- **What you have to do**
Go through the records below and return each line that has "directions" in it.
*** Provided data ***
Simulation summary

Compound	Symmetry	Functional	Remark	Formation energy [eV per atom]
Cu$_3$PtSr$_2$As$_4$	P$\bar{4}$m2	rMS-RPBEl	-	-0.57
WTiSi	Pnma	r2SCAN	-	-0.58
Zn$_4$Ag$_3$PdSr$_2$	P$\bar{4}$m2	TM	doubtful: it includes the strain energy of another functional's geometry	-0.17
RbAgO2	Cmcm	MACE-MPA-0 (machine-learned potential)	-	-0.80
Sr2PtAl	R3m	optB88-vdW	doubtful: it includes the strain energy of another functional's geometry	-0.71
Sn$_2$GaNb$_5$	C2/c	PBEsol	doubtful: it relaxed to a cell whose proportions differ from the given one's by over 8%	-0.31
PdAl4Si	R-3m	PBEsol	-	-0.31
Ru$_2$SrGe$_2$	I4/mmm	MACE-MPA-0 (machine-learned potential)	-	-0.51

## Zr2SSe3 [Pmn21], sheet, 1 layer
HSEsol results
calculated E_g^dir: 1.266 eV

## ordered Hg0.5Zn0.5S0.75Te0.25 [P3m1], (11-20) slab, film thickness 4.0 Å
HISS results
calculated E_g^dir: 3.274 eV

## In5PAs2Sb2 [Imm2]
HISS+SOC results
calculated E_g^dir: 0.416 eV

## Bi2Mg2Ba [I4/mmm]
r2SCAN meta-GGA results
calculated E_g^dir: 0.729 eV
Simulation summary

Crystal & Space group & Theory & Shear modulus G [GPa] & Young's modulus [GPa] \\
\hline
AgCd2GaTe4 & I-4 & r²SCAN+rVV10 & 15 & 41 \\
tetragonal LaAg$_{2}$Si$_{2}$ & I4/mmm, tetragonal & GGA-PBEsol & 62 & 155 \\
rhombohedral BaCu$_{4}$P$_{2}$ & R$\bar{3}$m, rhombohedral & r2SCAN meta-GGA & 26 & 73 \\
orthorhombic strontium monosilicide (SrSi) & Pnma, orthorhombic & r2SCAN meta-GGA & 36 & 87 \\
monoclinic MgV$_{47}$N$_{24}$ & Cm, monoclinic & r2SCAN meta-GGA & 148 & 378 \\
tetragonal CdGa$_{2}$SiN$_{4}$ & I$\bar{4}$2m, tetragonal & r2SCAN meta-GGA & 102 & 261 \\
NaCl-type erbium monobismuthide & - & r²SCAN+rVV10 & 40 & 99 \\
Ba2PrGaS5 & Ima2 & r2SCAN meta-GGA & 31 & 78 \\
rhombohedral ordered Sn$_{0.75}$Ge$_{0.25}$Te & R3m, rhombohedral & r²SCAN+rVV10 & 23 & 57 \\
rhombohedral TbSbTe$_{3}$ & R3m, rhombohedral & r²SCAN+rVV10 & 21 & 51 \\
cubic TiFeCoGe & F$\bar{4}$3m, cubic & r2SCAN meta-GGA & 108 & 270 \\
orthorhombic HfMnGe$_{2}$ & Pbam, orthorhombic & r2SCAN meta-GGA & 82 & 198 \\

First-principles data

compound; symmetry; system; lab value; method; remark; result
ZnHgSeTe; R3m; -; -; SevenNet-0 (machine-learned potential); -; "shear modulus (Hill average) 11.79 GPa; Young's modulus (Hill average) 32.19 GPa; elastic constant C11 53.76 GPa; elastic constant C12 29.66 GPa; elastic constant C13 31.09 GPa; elastic constant C33 72.56 GPa"
HfZrSi2O8; No. 35; -; -; DFT-LDA; -; calculated band gap 2.73 eV
AlBN2; No. 115; sheared by +3.6% between the [100] and [001] axes; -; HSE06 hybrid DFT; -; calculated smallest direct gap 4.374 eV
CaS2; No. 139; -; -; DFT (PBE); -; volume 26.6 Å³ per atom
face-centered cubic Pt; -; under an applied pressure of 1.5 GPa; Pt (Fm-3m) at ambient pressure: volume 15.09 Å³/atom (diffraction); GFN1-xTB (tight binding); -; volume 17.2 Å³ per atom
Ge2N2O; No. 36; -; -; PBE+D3; -; hole mass (harmonic mean over directions) 1.519 m_e
WN; No. 186; biaxially strained by +4.5% in the (0001) plane; -; DFT-LDA; -; "density of states within about 0.2 eV of the Fermi level 0.755 states/eV per atom; mean Fermi velocity 3.515 10⁵ m/s"
HfO2; Pbcn; -; HfO2 (phase not stated): electronic permittivity 4 (from refractive index squared), refractive index 1.95 (infrared); DFT (PBEsol); -; "lowest optical phonon at the zone centre (negative if imaginary) 103.0 cm⁻¹; mean electronic relative permittivity 4.729; long-wavelength refractive index (mean over directions) 2.175"
FePtPdNi; No. 65; -; -; DFT (PBE); -; net moment 1.06 μB per atom
TaNbV4; F-43m; -; -; DFT (PBEsol); -; volume 14.7 Å³ per atom
MoSn3S7Te; R3m; -; -; SevenNet-0 (machine-learned potential); -; lowest optical phonon at the zone centre (negative if imaginary) 42.31 cm⁻¹
InGa3O6; No. 8; +2.4% [001] uniaxial strain; In0.5Ga1.5O3 (alloy, monoclinic beta-Ga2O3 type (dominant), C2/m): band gap 4.55 eV (film); HSE06@PBE; -; calculated band gap 3.18 eV
In5Al3N8; No. 12; -; -; SCAN; -; hole mass (harmonic mean over directions) 0.687 m_e
KSr2AsI2; No. 187; -; -; DFT (PBEsol); -; "density 4.061 g/cm³; mean distance to the nearest neighbour 3.281 Å; lattice constant a 4.494 Å; lattice constant c 12.70 Å; mean distance from the K site to its 6 nearest neighbours 3.462 Å"
TiCl3; -; sheet, on the lattice of AlCl3; -; DFT-LDA; -; calculated band gap 0.00 eV
YGaN2; No. 166; -; -; DFT (PBEsol); doubtful: it includes the strain energy of another functional's geometry; energy of formation -0.93 eV per atom
hexagonal-diamond Ge; P63/mmc; +1.5% biaxial strain in the (0001) plane, other dimensions held; -; DFT (PBE); -; "energy relative to the unstrained cell 4.628 meV/atom; mean in-plane stress, positive in tension 2.090 GPa"
PtCu; No. 221; -; -; DFT (PBEsol); -; volume 13.2 Å³ per atom
WMoS2Se2; No. 8; +0.8% [010] uniaxial strain; WMoS2Se2 (alloy, P63/mmc): optical gap 1.74 eV (nanostructure, UV-Vis absorbance); GW (G0W0@PBE); -; calculated band gap 1.16 eV
MgZnAsI; P3m1; -; -; SevenNet-0 (machine-learned potential); -; "shear modulus (Hill average) 6.90 GPa; Young's modulus (Hill average) 19.18 GPa; elastic constant C11 44.33 GPa; elastic constant C12 29.53 GPa; elastic constant C13 17.39 GPa; elastic constant C33 44.09 GPa"
Cs2RbI3; I4/mmm; +3% uniaxial strain along [001]; -; HSE06@PBE; -; calculated band gap 4.80 eV
RuPtCu2Al8; No. 21; biaxially strained by -0.75% in the (001) plane; -; r2SCAN meta-GGA; -; volume 15.0 Å³ per atom
Co2NiMn; No. 139; -; -; DFT (PBE); -; "mean Fermi velocity 2.129 10⁵ m/s; largest spin moment on one atom 2.926 μB"
Pt3NiSi4; No. 6; -1.5% biaxial (001) strain at constant perpendicular cell length; -; DFT (PBE); -; "mean distance to the nearest neighbour 2.375 Å; shortest distance from Ni to its first shell of neighbours 2.347 Å; longest distance from Ni to its first shell of neighbours 2.850 Å"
***
- **Exercise result**
Ge2N2O; No. 36; -; -; PBE+D3; -; hole mass (harmonic mean over directions) 1.519 m_e
HfO2; Pbcn; -; HfO2 (phase not stated): electronic permittivity 4 (from refractive index squared), refractive index 1.95 (infrared); DFT (PBEsol); -; "lowest optical phonon at the zone centre (negative if imaginary) 103.0 cm⁻¹; mean electronic relative permittivity 4.729; long-wavelength refractive index (mean over directions) 2.175"
In5Al3N8; No. 12; -; -; SCAN; -; hole mass (harmonic mean over directions) 0.687 m_e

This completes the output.